The government has formed three new task forces on job losses, deregulation and US tariff negotiation to address these challenges. While these task forces are a good start, they require scrutiny.

We need to be wary that some of the deregulation that has been proposed by the administration of President Prabowo Subianto could have a detrimental impact on local industries, particularly on local content and import quotas.

While these regulations sometimes prove to be painful for some foreign companies, they are pivotal for investors to protect their factories and supply chains in Indonesia.

Trading our industrial future for short-term tariff relief is a trap that we must avoid. Any effort to reach an agreement with the White House must be strategic, not desperate.

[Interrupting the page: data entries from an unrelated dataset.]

Ni 20.758 21.497 5.875
Ni 7.706 5.32 6.193
Ni 10.4 5.315 6.18
Ni 13.115 5.297 6.241
Ni 15.824 5.208 6.345
Ni 4.98 5.29 6.282
Ni 23.583 4.872 6.447
Ni 21.026 4.964 6.43
Ni 36.318 4.956 6.435
Ni 18.449 5.08 6.401
Ni 38.884 5.065 6.412
Ni 2.304 5.186 6.37
Ni 26.235 10.99 6.437
Ni 28.695 10.974 6.428
Ni 23.775 11.042 6.457
Ni 21.322 11.14 6.479
Ni 36.073 11.129 6.476
Ni 18.88 11.273 6.506
Ni 38.519 11.255 6.5
Ni 1.777 11.389 6.529
Ni 16.441 11.41 6.537
Ni 21.547 17.353 6.537
Ni 19.539 23.582 6.542
Ni 16.931 23.709 6.523
Ni 3.924 23.797 6.508
Ni 14.329 23.814 6.506
Ni 6.521 23.87 6.497
Ni 9.123 23.899 6.494
Ni 11.729 23.88 6.496
Ni 4.22 11.498 6.562
Ni 13.998 11.509 6.572
Ni 6.668 11.551 6.596
Ni 9.111 11.559 6.614
Ni 11.552 11.55 6.605
Ni 19.109 17.493 6.577
Ni 16.632 17.608 6.587
Ni 4.101 17.68 6.587
Ni 6.608 17.737 6.586
Ni 11.627 17.743 6.587
Ni 14.134 17.693 6.587
Ni 9.118 17.758 6.587
Ni 22.16 0.853 7.238
Ni 19.554 0.973 7.219
Ni 1.19 1.083 7.204
Ni 16.941 1.103 7.2
Ni 3.801 1.199 7.184
Ni 14.324 1.217 7.179
Ni 6.419 1.277 7.167
Ni 9.056 1.302 7.16
Ni 11.699 1.285 7.164
Ni 29.938 6.85 7.167
Ni 24.92 6.888 7.167
Ni 27.428 6.852 7.167
Ni 32.447 6.885 7.167
Ni 22.418 6.961 7.166
Ni 34.953 6.954 7.166
Ni 19.931 7.065 7.171
Ni 37.446 7.053 7.167
Ni 0.732 7.174 7.183
Ni 17.476 7.196 7.197
Ni 3.156 7.313 7.236
Ni 22.589 13.151 7.204
Ni 20.15 13.279 7.237
Ni 15.07 7.342 7.268
Ni 5.539 7.412 7.34
Ni 0.512 13.399 7.263
Ni 17.709 13.417 7.265
Ni 2.961 13.516 7.285
Ni 15.26 13.531 7.289
Ni 5.42 13.593 7.305
Ni 7.882 13.627 7.321
Ni 10.342 13.628 7.324
Ni 12.802 13.6 7.31
Ni 18.051 19.599 7.332
Ni 2.755 19.685 7.312
Ni 15.489 19.701 7.312
Ni 5.305 19.762 7.3
Ni 7.85 19.805 7.296
Ni 10.393 19.809 7.296
Ni 12.938 19.773 7.301
Ni 7.917 7.398 7.442
Ni 12.694 7.405 7.382
Ni 20.642 19.477 7.368
Ni 10.31 7.385 7.461
Ni 5.044 3.275 7.834
Ni 7.709 3.316 7.8
Ni 10.396 3.314 7.793
Ni 13.074 3.287 7.821
Ni 23.518 2.835 7.928
Ni 20.934 2.935 7.912
Ni 38.988 3.041 7.895
Ni 18.335 3.058 7.889
Ni 2.413 3.167 7.869
Ni 15.718 3.19 7.859
Ni 26.21 8.926 7.89
Ni 28.69 8.908 7.886
Ni 31.171 8.923 7.89
Ni 23.733 8.979 7.9
Ni 33.65 8.973 7.898
Ni 21.267 9.072 7.914
Ni 36.121 9.061 7.909
Ni 18.818 9.197 7.937
Ni 38.576 9.179 7.928
Ni 1.832 9.315 7.962
Ni 16.385 9.34 7.977
Ni 4.26 9.437 8.012
Ni 13.957 9.45 8.031
Ni 21.427 15.282 7.961
Ni 18.992 15.424 7.998
Ni 1.686 15.53 8.02
Ni 16.54 15.546 8.019
Ni 4.155 15.623 8.031
Ni 14.072 15.634 8.032
Ni 6.633 15.678 8.04
Ni 9.115 15.697 8.045
Ni 11.595 15.683 8.042
Ni 19.453 21.563 8.038
Ni 16.857 21.684 8.016
Ni 3.975 21.765 8.001
Ni 6.55 21.832 7.992
Ni 11.697 21.841 7.992
Ni 14.274 21.78 8.001
Ni 9.123 21.859 7.99
Ni 6.689 9.487 8.068
Ni 9.111 9.482 8.098
Ni 11.531 9.481 8.083
Ni 6.346 5.315 8.406
Ni 9.054 5.318 8.355
Ni 11.751 5.312 8.377
Ni 3.63 5.245 8.51
Ni 14.48 5.262 8.474
Ni 24.858 4.838 8.629
Ni 22.306 4.915 8.617
Ni 19.742 5.019 8.595
Ni 37.598 5.008 8.602
Ni 0.997 5.125 8.572
Ni 17.145 5.144 8.556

Indonesia should be willing to make concessions—but not at the expense of its own economic resilience.

Moreover, sealing a trade deal with the US should not be the only focal point as the government needs to aggressively pursue other opportunities such as the long-delayed Indonesia-European Union Comprehensive Economic Partnership Agreement (IEU-CEPA) and similar trade pacts with Eurasian countries, which can help it hedge its bets beyond Washington while further opening more market access for local manufacturing industries.

Indonesia must not lose sight of the importance of strengthening ties with key existing trade partners—especially ASEAN, China and Japan. These markets already account for a far larger share of Indonesia’s exports than the US and deepening these relationships could offer more sustainable and long-term benefits.

Moreover, these countries are also part of the Regional Comprehensive Economic Partnership (RCEP), which Indonesian businesses have yet to fully utilize despite its potential to help Indonesia boost exports and imports by billions of US dollars.

The talks in Washington were just the beginning. Now comes the harder part: Turning proposals into agreements, defending key sectors and ensuring that any deal serves the national interest—not just foreign demands.

The clock is ticking. The 60-day period is decisive and must not be wasted. Indonesia cannot afford to simply hope for the best. It is yet another litmus test for President Prabowo, who must act fast before the US trade policy deals a big blow to our economy.